Task brief: Please return every line of the records that contains the word "machine".

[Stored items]
Calculated properties

[DD-PBE0 on HSE06 geometries] monoclinic zirconium dioxide, Cl-for-O substitution (Cl_O), charge +2, spin 1/2, on the O site with 3 Zr at a mean 2.09 Å, about C1 symmetry, nucleus: Zr with 7 O at 2.05 to 2.31 Å, 2.15 Å from the atom with the most spin (remark: this charge is never the stable one; the isotropic part lacks core polarization): axial ⁹¹Zr hyperfine coupling b (A∥ = a + 2b) = 0.53 MHz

Simulation summary

| crystal | case | method | remark | smallest bond length d(Si–N) [Å] | length of the longest silicon–nitrogen bond [Å] |
|---|---|---|---|---|---|
| a-Si3N4 surface at coverages of 4.3 nm⁻² for NH2 and 4.3 nm⁻² for NH | surface Si atom (bonded to 4 N; 3.6 Å below the adsorbate-free surface's top heavy atom) beside intact adsorbed ZrCp(NMe2)3, 0.86 nm⁻² coverage | r²SCAN+rVV10 | one small patch, and a learned potential made the glass; the surface is metastable, as it has a lower form; partly dissociated, with a bond stretched by over 18%; a bond of the surface opens | 1.73 | 1.78 |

DFT results

crystal & symmetry & system & functional & remark & result \\
\hline
In₄BSb₅ & #44 & - & DFT-PBEsol & - & E_form 0.12 eV/atom \\
MoRh₂Al₃ & #123 & - & DFT-HSE06 & - & N(E) within ~0.2 eV of EF 0.390 states/eV per atom; GH 86.23 GPa; E_Hill 226.9 GPa; elastic modulus C11 306.2 GPa; elastic modulus C12 181.5 GPa; elastic modulus C13 143.3 GPa \\
ScAgCd₂ & #225 & lattice fixed to that of ScAgZn₂ & r2SCAN-L & - & calculated energy gap 0.00 eV \\
Mg₂Zr₂Zn & #139 & - & WC & - & N(E) within ~0.2 eV of EF 0.700 states/eV per atom \\
Sc₃Te₂S₂ & #12 & - & DFT-HSE06 & - & E_form -1.78 eV/atom \\
In₃Al₂P₂Sb₃ & #160 & - & GAM & - & mean atomic volume 30.4 Å³/atom \\
WMoPt2 & I4/mmm & - & RPA@r2SCAN & - & E_form -0.25 eV/atom \\
ScTi₃Sb₂P₂ & #156 & - & DFT-r2SCAN & - & N(E) within ~0.2 eV of EF 0.551 states/eV per atom \\
Na₇LiS₄ & #6 & - & DFT-HSE06 & - & maximum zone-centre vibrational frequency of the computational cell 317.2 1/cm; enthalpy of mixing ΔH_mix from the Pnma end members Li₂S and Na₂S 0.342 meV atom⁻¹ \\
Ti₅TaIr₂ & #115 & - & LAK & doubtful: it includes the strain energy of another functional's geometry & E_form -0.61 eV/atom \\
TiNi₂ & #63 & - & WC & doubtful: the average over energy may be far from the value at the Fermi level itself, and can even change the other way & N(E) within ~0.2 eV of EF 0.902 states/eV per atom \\
Cd₈S₇O & #156 & - & WC & - & directionally averaged hole effective mass (harmonic mean) 0.282 m_e; enthalpy of mixing ΔH_mix from the P63mc end members CdS and CdO 18.86 meV atom⁻¹ \\
In₅GaP₅As & #156 & -2% (112̄0) biaxial strain & DFT (LDA) & doubtful: the gap is so narrow that the bands may be crossed or inverted & calculated smallest valence-to-conduction band gap at the same k-point 0.135 eV \\
In₃Sb₂ & #164 & - & r2SCAN+SOC & - & N(E) within ~0.2 eV of EF 0.341 states/eV per atom \\
SiBiTe₃ & #162 & - & rVV10 & - & mean atomic volume 34.5 Å³/atom \\
CsTlCu₂BrCl₃ & #1 & - & DFT-r2SCAN & - & directionally averaged hole effective mass (harmonic mean) 2.382 m_e; maximum zone-centre vibrational frequency of the computational cell 382.1 1/cm; enthalpy of mixing ΔH_mix from the I222 end members CsTlCu₂Cl₄ and CsTlCu₂Br₄ -0.017 meV atom⁻¹ \\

Calculations on HfO2 (Pbca, No. 61) with vdW-DF3-opt1 yield a volume per atom of 13.0 Å³/atom. In experiments on HfO2 (Pbca), the volume is 11.04 Å³/atom (diffraction).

{"formula": "xenon(IV) fluoride", "sg": "No. 87", "case": "at 4 GPa", "xc": "rVV10", "elastic constant C13 [GPa]": 24.78, "elastic constant C33 [GPa]": 64.02, "elastic constant C44 [GPa]": 12.92, "Poisson's ratio (Hill average)": 0.312}
{"formula": "AlIrNiGa", "sg": "No. 216", "xc": "PBEsol", "density [g/cm³]": 11.14, "mean distance to the nearest neighbour [Å]": 2.563, "lattice constant a [Å]": 5.918, "mean distance from the Al site to its 8 nearest neighbours [Å]": 2.563}
{"formula": "K5PtCuO2", "sg": "No. 123", "xc": "r2SCAN", "shear modulus (Hill average) [GPa]": 13.02, "Young's modulus (Hill average) [GPa]": 33.08, "elastic constant C11 [GPa]": 50.65, "elastic constant C12 [GPa]": 5.45, "elastic constant C13 [GPa]": 8.25, "elastic constant C33 [GPa]": 74.67}
{"formula": "WNb6", "sg": "C2/m", "xc": "PBEsol", "volume [Å³ per atom]": 17}
{"formula": "Co7Ag", "sg": "No. 42", "case": "+3% equibiaxial strain in (001)", "xc": "PBEsol", "volume [Å³ per atom]": 12}
{"formula": "ordered AlP0.875As0.125", "sg": "No. 42", "xc": "PBEsol", "electron effective mass [electron masses]": 0.31}
{"formula": "ZrSiS", "sg": "P4/nmm", "case": "-3% biaxial strain in the (110) plane, other dimensions held", "xc": "PET-OMat-S+D3(BJ) (machine-learned potential)", "lowest optical phonon at the zone centre (negative if imaginary) [cm⁻¹]": 140.5}
{"formula": "U2NiZnSn2", "sg": "No. 187", "case": "+2% equibiaxial strain in (0001)", "xc": "PBEsol+SOC", "magnetic moment [μB per atom]": 0.8}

First-principles data

Task: estimate the r2SCAN+U+rVV10 result for FeWO4Cl in P4/nmm.
Answer: total magnetic moment per atom 0.00 μB/atom

Task: estimate the r2SCANh result for H3 La2 Sb1 in No. 164.
Answer: total magnetic moment per atom 0.00 μB/atom

Q: What does r2SCAN+rVV10 give for Nd2 Sb5 Sn3 in No. 139 (remark: 4f moments left out)?
A: The total magnetic moment per atom is 0.00 μB/atom.

Task: estimate the DFT (PBE) result for C1 O2 Ti3 in No. 71.
Answer: total magnetic moment per atom 0.00 μB/atom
## HfSn2S3Se3, 2D slab
r2SCAN meta-GGA results
theoretical bandgap energy: 0.78 eV

## HfZrO3S (Pmm2)
PBE0@PBE results
theoretical bandgap energy: 3.55 eV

Computed values

At the r2SCAN+U level, Lu₂MnFeO₆ in P2₁/c shows a mass density of 8.42 g/cm^3 and a signed distance to the hull of all other phases (positive above) of 21 meV per atom.
According to a learned potential, Reuss's bound at 300 K, on a structure that the potential relaxed and DFT didn't, Sr2Cr(BO3)2 in C2/m has a Reuss bulk modulus at 300 K from a machine-learning interatomic potential of 78.6 GPa.
According to r²SCAN, Lu₂PaS₄ in P2/m (spin polarization neglected) has a mean atomic volume of 22.6 Å³ per atom.
At the r²SCAN level, Be₃Ti₇N₉ in R3m shows an enthalpy of formation of -1.71 eV atom⁻¹.
According to GGA-PBE, NaAlSiS₄ in I-4 has a mass density of 2.02 g/cm^3 and a cohesion energy of 4.03 eV atom⁻¹.
According to HSE, Cs₂PtH₄ in I4/mmm has a calculated band-gap energy of 3.51 eV.
At the r2SCAN disordered spins, mean field level, α-molybdenum(III) chloride (transition: Néel) shows a MFA antiferromagnetic ordering temperature T_N from disordered magnetic moments of 633 K.
According to HSE, chalcopyrite silver aluminium diselenide has a mean atomic volume of 24.8 Å³ per atom. Experiment gives AgAlSe2 (I-42d) a volume of 23.83 Å³/atom (diffraction).
At the r²SCAN level, Hf₃Ti₂Pt₃C in P6₃/mcm shows a mean atomic volume of 16.1 Å³ per atom.
According to r²SCAN, Mg2TiH6 in I4/mmm has a mass density of 2.05 g/cm^3, a cohesion energy of 2.46 eV atom⁻¹ and a N(E_F) of 0.348 per eV per atom.
According to r2SCAN+rVV10, LiZn₄P₃ in I-4m2 has a mean atomic volume of 18.0 Å³ per atom.
According to GGA-PBE, phase II nitrate of potash has a calculated smallest direct band-gap energy E_g,dir of 3.21 eV.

Task solution:
{"formula": "ZrSiS", "sg": "P4/nmm", "case": "-3% biaxial strain in the (110) plane, other dimensions held", "xc": "PET-OMat-S+D3(BJ) (machine-learned potential)", "lowest optical phonon at the zone centre (negative if imaginary) [cm⁻¹]": 140.5}
According to a learned potential, Reuss's bound at 300 K, on a structure that the potential relaxed and DFT didn't, Sr2Cr(BO3)2 in C2/m has a Reuss bulk modulus at 300 K from a machine-learning interatomic potential of 78.6 GPa.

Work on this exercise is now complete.